One of the most visually striking areas in the Pacific Northwest is one that looks strangely Southwestern. In the arid deserts of eastern Oregon, there are formations that are as unusual as anything in Arizona. John Day Fossil Beds National Monument is also a mother lode for fossils from the Cenozoic era when ancient mammals (including dogs, cats, camels, horses, giant sloths and rhinos) roamed the area. Several catastrophic events, volcanic eruptions from the ancestral Cascades, buried these mammals alive under enormous layers of ash, going back as much as 40mya. To this day, after heavy rains, fossils are continually being exposed and studied by vertebrate paleontologists at a field station at the Thomas Condon Paleontology Center, also serving as the visitor center.
John Day is in a remote part of Oregon.
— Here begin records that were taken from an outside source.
Calculated properties

We ran EAM (force field) on Fe3CoPdNi7 (space group Pmm2, orthorhombic) (+0.75% biaxial strain parallel to (001)) and found that its volume is 11.5 Å³/atom.

We ran PBEsol on ordered Hf0.5Ti0.5N (space group P-6m2, hexagonal) (in the HfZrN2 lattice) and found that its mean NN distance is 2.253 angstrom and its average Ti-site bond length (6 nearest neighbors) is 2.243 angstrom.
First-principles data

ScInGa2O6 (R3, rhombohedral) was studied in DFT (PBEsol), where its electron effective mass equals 0.29 m0. Within DFT (LDA), ScAl3O6 (R3, rhombohedral) is found to have an electron effective mass of 2.37 m0. Within DFT (r2SCAN), LaScBr4Cl2 (Pm, monoclinic) (uniaxial strain ∥ [001]: +1.5%, transverse dimensions constant) (remark: doubtful) is found to have an electron effective mass of 1.99 m0. GeSc4Te7 (P-3m1, trigonal) was studied in r2SCAN+rVV10, where its electron effective mass equals 0.66 m0. ordered YTa0.5Nb0.5O4 (C2, monoclinic) was studied in RPBE, where its electron effective mass equals 3.27 m0. Within SCAN, ordered Sc0.5In0.5N (Pmm2, orthorhombic) (-0.75% isotropic strain within the (001) plane) is found to have an electron effective mass of 0.38 m0. cadmium pyrovanadate (Fd-3m, cubic) was studied in DFT (PBEsol), where its electron effective mass equals 0.71 m0. NbVO5 (Pmn21, orthorhombic) was studied in DFT (r2SCAN), where its electron effective mass equals 1.55 m0. RbKSe3 (Cmc21) (on the lattice of RbKS3) was studied in DFT (PBEsol), where its electron effective mass equals 0.56 m0. Within DFT (r2SCAN), Sc2Al3BN6 (P3m1, trigonal) is found to have an electron effective mass of 0.70 m0. Within PBE+D3(BJ), ordered Hf0.5Ti0.5S2 (P-3m1, trigonal) (under uniaxial strain of +1.2% in the [0001] direction) (remark: doubtful: the gap is so narrow that the bands may be inverted) is found to have an electron effective mass of 0.65 m0. Within GLLB-SC, ordered GeS0.125Se0.875 (Cm, monoclinic) (under uniaxial strain of -1.5% in the [010] direction) is found to have an electron effective mass of 0.26 m0. AgCu7O4 (P2/m) (-0.75% biaxial strain in the (010) plane) was studied in DFT (PBEsol) (remark: doubtful: the k-points may have missed a band edge, or a crossing of bands), where its electron effective mass equals 0.99 m0. ZrGeO4 (R-3m) (+3.6% shear strain between [1-100] and [0001]) was studied in DFT (PBEsol), where its electron effective mass equals 0.80 m0. ordered Ga0.125Al0.875P (Pm, monoclinic) (under uniaxial strain of -1% in the [010] direction) was studied in DFT (r2SCAN), where its electron effective mass equals 0.33 m0. Within PBEsol+D3, GaAl2P3 (P3m1) (-2.4% biaxial strain in the (0001) plane, other dimensions held) is found to have an electron effective mass of 0.32 m0.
Simulation summary

We ran MS2 on CaZn3Cu2 (Cmmm) and found that its density of states within about 0.4 eV of the Fermi level is 0.382 states/eV per atom.
When an ultrathin sheet of Sb₂SeTe₂ (R3m) (2 layers) is calculated with HSE03, the computed band gap is 0.5 eV. When bulk Sb2SeTe2 (alloy, R-3m) is measured, the band gap is 0.24 eV (300 K, infrared transmission).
Within PBEsol+DMFT, tetragonal FeCoAl2 intermetallic [P4/mmm, #123] (ordered P4/mmm structure with 33% unlike-atom pairs) is found to have a largest lasting moment of a d shell in the paramagnet of 0.478 μB, a largest instantaneous moment of a d shell of 1.671 μB and a mass enhancement of the quasiparticles of 1.574.

Within PBEsol+DMFT, monoclinic Ti3B2O [C2/m, #12] is found to have a largest lasting moment of a d shell in the paramagnet of 0.000 μB, a largest instantaneous moment of a d shell of 1.499 μB and a mass enhancement of the quasiparticles of 1.089.

Hg2CuTi-type Mn2CoGe (under uniaxial strain of +3.6% in the [110] direction) was studied in PBEsol+DMFT, where its largest lasting moment of a d shell in the paramagnet equals 2.799 μB and its largest instantaneous moment of a d shell equals 3.121 μB.

Within PBEsol+DMFT, Fe8Cd [I4/mmm] is found to have a largest lasting moment of a d shell in the paramagnet of 2.144 μB and a largest instantaneous moment of a d shell of 2.540 μB.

[DFT-PBEsol] WTiSi2 (P-6m2): atomic volume = 14.6 Å³/atom
[PET-OMat-S (machine-learned potential)] FeBC (P63mc, hexagonal), +1% (11-20) biaxial strain: atomic volume = 7.9 Å³/atom
[PBEsol+U] wurtzite cadmium monosulfide (P63mc, hexagonal): atomic volume = 24.9 Å³/atom [experiment: volume = 25.12 Å³/atom (diffraction)]
[MACE-MPA-0+D3(BJ) (machine-learned potential)] InScN2 (P3m1), -1% uniaxial strain along [1-100]: atomic volume = 14.8 Å³/atom
[PET-MAD-S 1.6 (machine-learned potential)] aluminum orthoniobate (AlNbO4) (Imm2, orthorhombic), +2% (001) biaxial strain: atomic volume = 16.7 Å³/atom
[PET-OMat-S (machine-learned potential)] Li2Be2CTe (P4mm, tetragonal), pressure: 5 GPa: atomic volume = 12.0 Å³/atom
[DFT-PBE] ordered CdS0.75Se0.25 (P-43m, cubic): atomic volume = 27.0 Å³/atom
[DFT-PBEsol] CdPb2Se2Te (Imm2, orthorhombic): atomic volume = 28.1 Å³/atom
[DFT-PBE] body-centered cubic gold: atomic volume = 17.9 Å³/atom [experiment: Au (Fm-3m): volume = 16.88 Å³/atom (293 K, diffraction)]
[EAM (force field)] Ni3Cu5 (P2/m, monoclinic): atomic volume = 11.5 Å³/atom
[Buckingham (force field)] rutile TiO2 (P42/mnm), at 10 GPa: atomic volume = 9.7 Å³/atom [experiment: TiO2 (P42/mnm) at ambient pressure: volume = 10.38 Å³/atom (diffraction)]
[GFN1-xTB (tight binding)] aluminum monophosphide (AlP) (P63/mmc, hexagonal): atomic volume = 29.3 Å³/atom
[DFT-r2SCAN] K2TaNbO6 (P4mm), -2% biaxial strain in the (001) plane: atomic volume = 12.7 Å³/atom
[r2SCAN+D3(BJ)-ATM] copper(I) gallium oxide (CuGaO2) (P3m1, trigonal): atomic volume = 11.8 Å³/atom [experiment: CuGaO2 (R-3m): volume = 11.32 Å³/atom (diffraction)]
[rev-vdW-DF2] Ru3HgC (Pm-3m, cubic) (remark: doubtful): atomic volume = 13.6 Å³/atom
[PET-OMat-S (machine-learned potential)] lithium manganese arsenate (LiMnAsO4) (Pnma, orthorhombic), uniaxially strained by +0.5% along [001] (remark: not the ground state): atomic volume = 12.1 Å³/atom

[GGA-PBEsol] tetragonal Hg2MgTe4Zn (space group I-4): V/N = 32.5 A^3/atom
[GGA-PBEsol] rhombohedral Al4Pt2V (space group R-3m), +2% [1-100] uniaxial strain (remark: not the ground state): lattice parameter c = 20.42 Å, density = 8.434 g cm⁻³, avg. NN distance rNN = 2.544 Å, shortest bond length from Pt to its first coordination sphere = 2.525 Å, longest Pt–neighbour distance in the first coordination sphere = 3.009 Å, average transverse strain = -0.527 %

Computed values

According to DD-PBE0 on HSE06 geometries, As_Al in AlN (charge -1, spin 1/2, about Cs symmetry, nucleus: Al with 4 N at 1.87 to 1.88 Å, 3.2 Å from the atom with the most spin, mean of 2 alike) (remark: this charge is never the stable one; the isotropic part lacks core polarization) has an a_iso(²⁷Al) of 5.37 MHz and a b(²⁷Al) = (A_∥ − A_iso)/2 of 0.59 MHz.
At the r²SCAN level, a Zn atom (bonded to 5 O at 1.93 to 2.27 Å) in underdense amorphous InGaZnO4 of density 5.53 g/cm³ (defect-free, quenched sample 8) (remark: such values missed their lab check; a learned potential made the glass) shows a ⁶⁷Zn quadrupole coupling C_Q (eQV_zz/h) of -15.2 MHz and an asymmetry parameter η of the electric field gradient tensor of 0.55.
hexagonal CsSrCO3F (space group P-6m2), +0.75% equibiaxial strain in (11-20) by DFT (PBEsol) => minimum optical phonon frequency ω_min at the Γ point (imaginary modes negative) 85.48 cm-1, ε_∞ (isotropic average) 2.593, directionally averaged long-wavelength refractive index 1.610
Simulation summary

| compound | space group | theory | result |
|---|---|---|---|
| triclinic AlPTe₂Se₂ | P1 | MS-PBEl | mean electron mass 0.70 m_e |
| Cu2Ga2SeTe3 | Cm | PET-MAD-S 1.6 (machine-learned potential) | shear modulus (Hill average) 24.12 GPa; Young's modulus (Hill average) 62.90 GPa; highest zone-centre vibration of the computed cell 240.7 cm⁻¹; energy relative to the C2 order 27.06 meV/atom; Poisson's ratio (Hill average) 0.304; longitudinal speed of sound in a polycrystal 3.841 km/s |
First-principles data

Calculations on TiMo₁₅ (Cmmm) with r2SCAN meta-GGA yield a reflectance (450 nm) of 59 %, a reflectance (550 nm) of 60 %, a reflectance (633 nm) of 61 % and a reflectance (650 nm) of 61 %. With r2SCAN meta-GGA, we obtain for TiNbCuAu (P4mm) a volume of 15.9 Å³/atom. With r2SCAN meta-GGA, we obtain for Ca4Mg3Au (P4/mmm) a colour CIELAB (L*) of 79, a colour CIELAB (a*) of 5, a colour CIELAB (b*) of -1 and a colour CIELAB (C*) of 5. Calculations on LaScPd4 (Cmcm) with r2SCAN meta-GGA yield a plasma frequency of 2.69 eV, a rms Fermi velocity of 3.75 ×10⁵ m/s, a resistivity times mean free path of 29.5 ×10⁻¹⁶ Ω m², a lowest plasma frequency of 2.48 eV, a highest plasma frequency of 2.94 eV and a resistivity times mean free path along best axis of 22.6 ×10⁻¹⁶ Ω m².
First-principles data

Formula	Space group	System	Method	Remark	Result
brannerite-type MnV2O6	C2/m	-	derived from the RPA on the spins' coupling (on r²SCAN+U's orbitals)	too small to rank the orders	absolute difference in energy between parallel spins and the best other order by the RPA 0.0 meV per magnetic atom
Hg3AsSe4I	P63mc, No. 186	-	r²SCAN+rVV10	-	energy of formation -0.3 eV/atom
chalcopyrite-ordered Ga2SbAs	-	-	r²SCAN+rVV10	-	bulk modulus 64 GPa
(103) Mn3AgAsTe2 surface	P4/nmm, No. 129	-	r²SCAN+rVV10	-	surface energy 0.6 J/m2
SiAs2Se7	P-1, No. 2	-	r²SCAN+rVV10	-	energy of formation -0.2 eV/atom
V2SiO4	Imma, No. 74	-	PBEsol+DMFT at 600 K, paramagnetic	-	largest instantaneous local moment along one axis by DMFT 3.00 μB; paramagnet's largest lasting local moment along one axis by DMFT 2.92 μB; gap of the paramagnet by DMFT 2.6 eV
HfOsTe	F-43m, No. 216	-	r²SCAN+rVV10	-	shear modulus 74 GPa; Young's modulus 193 GPa
SrNiC	Cmce, No. 64	-	DFT-r2SCAN	the magnetic order is undecided	largest atomic moment 0.11 μB; magnetisation 0.00 T; size of the spin polarisation at Fermi level 0.00 %; lead of parallel spins over the best other order 0.0 meV per magnetic atom
(001) NiPd2Zn surface	P4/mmm, No. 123	-	DFT-r2SCAN	-	surface energy 1.8 J/m2
CoNi3Be4	I4/mmm, No. 139	-	DFT-r2SCAN	-	energy of formation -0.4 eV/atom
ScFeRh2Al2	P4/mmm, No. 123	double counting: fixed, bands: r2scan, kelvin: 600	r²SCAN+DMFT at 600 K with a fixed double counting, paramagnetic	-	paramagnet's gap by DMFT 0.0 eV; mass enhancement by DMFT 1.39; electronic heat capacity coefficient γ by DMFT, per formula unit 7.4 mJ/(mol K²); paramagnet's largest lasting local moment along one axis by DMFT 0.42 μB; largest instantaneous local moment along one axis by DMFT 1.69 μB
Ti3S	Cmcm, No. 63	-	DFT-r2SCAN	-	net moment 0.0 μB/atom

{"compound": "Sc6NpO12", "space_group": "R-3, no. 148", "method": "r²SCAN", "minimum Np–O interatomic distance [Å]": 2.05, "minimum Sc–O interatomic distance [Å]": 2.06}
{"compound": "Tl4Ag6S5", "space_group": "P31m", "method": "r2SCAN+rVV10", "minimum Ag–S interatomic distance [Å]": 2.38, "minimum Tl–S interatomic distance [Å]": 3.04}
{"compound": "Mg4AuGa", "space_group": "R-3m", "method": "r²SCAN", "minimum Mg–Au interatomic distance [Å]": 2.77, "minimum Mg–Ga interatomic distance [Å]": 2.78}
{"compound": "Zr5Fe2", "space_group": "C2/c, no. 15", "method": "r²SCAN", "minimum Zr–Fe interatomic distance [Å]": 2.47}
{"compound": "RbMn5S8", "space_group": "P1, no. 1", "method": "r²SCAN", "minimum Mn–S interatomic distance [Å]": 2.29, "minimum Rb–S interatomic distance [Å]": 3.32}
{"compound": "SrCuGaAl", "space_group": "R3m", "method": "r²SCAN", "minimum Cu–Al interatomic distance [Å]": 2.46, "minimum Cu–Ga interatomic distance [Å]": 2.64, "minimum Sr–Cu interatomic distance [Å]": 3.17}
{"compound": "Nb14MoAl", "space_group": "P4/mmm, no. 123", "method": "r²SCAN", "minimum Nb–Mo interatomic distance [Å]": 2.81, "nearest-neighbour spacing d(Nb–Nb) [Å]": 2.82, "minimum Nb–Al interatomic distance [Å]": 2.87}
{"compound": "ScCuAs2", "space_group": "P4/nmm, no. 129", "method": "r²SCAN", "minimum Cu–As interatomic distance [Å]": 2.48, "nearest-neighbour spacing d(As–As) [Å]": 2.66, "minimum Sc–As interatomic distance [Å]": 2.82}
First-principles data

compound & space group & case & theory & remark & calculated energy band gap [eV] & lab value \\
\hline
CaY$_2$CF$_4$ & R$\bar{3}$m & - & r²SCAN & - & 1.6 & - \\
CsNi$_2$S$_4$ & R$\bar{3}$m & - & PBE & - & 0.0 & - \\
thallium hexafluoroaluminate & C2/m & - & HSE06 & - & 4.6 & - \\
Sc$_2$CBr$_2$ & R$\bar{3}$m & - & optB86b-vdW & - & 0.6 & - \\
Li$_2$SrO$_2$ & Pnma & - & HSE06 & - & 5.8 & - \\
beta-hafnium nitride bromide & - & - & DD-r2SCANH with spin-orbit coupling & - & 3.3 & - \\
IrPTe & Pca21 & - & HSE06+D3 & - & 1.3 & - \\
Hf$_2$Tl$_2$S & P$\bar{3}$m1 & - & r²SCAN & - & 0.0 & - \\
covellite CuS & P63/mmc & - & r²SCAN & - & 0.0 & - \\
rock-salt LaSb & Fm-3m & - & r²SCAN & - & 0.0 & band gap = 0 eV (NaCl type, a metal, no gap) \\
Li2TiMoO6 & R3 & - & r2SCAN+rVV10 & - & 3.0 & - \\
KSbO3 & R-3 & - & HSE06 & - & 4.6 & - \\
rubidium cadmium tribromide & Pnma & - & HSE06 & - & 4.1 & - \\
K$_3$ScBr$_6$ & C2 & - & HSE06 & - & 4.9 & - \\
Mg$_3$MoO$_6$ & R3 & - & HSE06 & - & 3.9 & - \\
dipotassium hexafluoronickelate & Fm$\bar{3}$m & start: r²SCAN & GW (G₀W₀@r2SCAN) & - & 5.8 & - \\
LaBiO$_2$Te & I4mm & - & HSE06 & - & 1.4 & - \\
BiICl2 & C2/m & - & optB86b-vdW & - & 2.5 & - \\
ErNiIn$_2$ & Cmcm & - & r²SCAN & 4f levels left out & 0.0 & - \\
defect chalcopyrite mercury indium selenide & - & - & r²SCAN & - & 1.1 & band gap = 1.45 eV \\
BaCa(CO3)2 & P21/m & - & r²SCAN & - & 5.4 & - \\
CsLaBe$_4$N$_4$ & P4/mcc & - & HSE06 & - & 2.2 & - \\
BaCu$_2$O$_2$ & I4$_1$/amd & - & HSE06 & - & 2.6 & - \\
Rb$_2$NaNO$_4$ & P2$_1$/m & - & HSE06 & - & 5.8 & - \\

There are small towns nearby, but the closest large city is Bend, almost a two-hour drive away. The three units of John Day are not contiguous. In fact, they are separated by many miles, so that a visit to all three in a single day will be a challenge, especially if you, like us, have accommodations in Bend.
The most startling unit is the Painted Hills (top photo), highly eroded layers of claystones of golds, yellows, reds and blacks. About 3 miles square, the area has a badlands appearance that appears more spectacular the further away you view it. Though the hike to the end of the Overlook Trail gave us an impressive view of these hills, a more panoramic vista was even more so from the Carroll Rim Trail, further away. One puzzle is that a layer of a specific color does not continue across to adjacent hills, as it would if it were uninterrupted.
Nearby, the Painted Cove Trail, 0.25-mile long, consists of a boardwalk that gets you up close to the red, lavender and gold claystones. From interpretive panels along the way, you learn that bentonite clay expands greatly when wet and becomes very sticky, contracts when drying out to form its popcorn-textured appearance. In sections that were not boarded, saturated mud clung tenaciously to our hiking boots until we jet-sprayed it off when we got home.


The Sheep Rock unit provided another kind of experience. The Blue Basin Trail showcases blue-greenish gray hills, highly eroded and containing many fossil specimens deposited over a 40-million-year span. There are a few fossils displayed along the trail, encased in plastic capsules exactly where they were found.

Since it was late in the afternoon, we failed to make it to the Clarno Unit, the oldest at John Day at between 35-50 million years. Fossilized plant life discovered here indicates that this used to be an evergreen tropical forest. Proto-mammals roamed here, too, many of which have no descendants today. We drove back to Bend in time for dinner.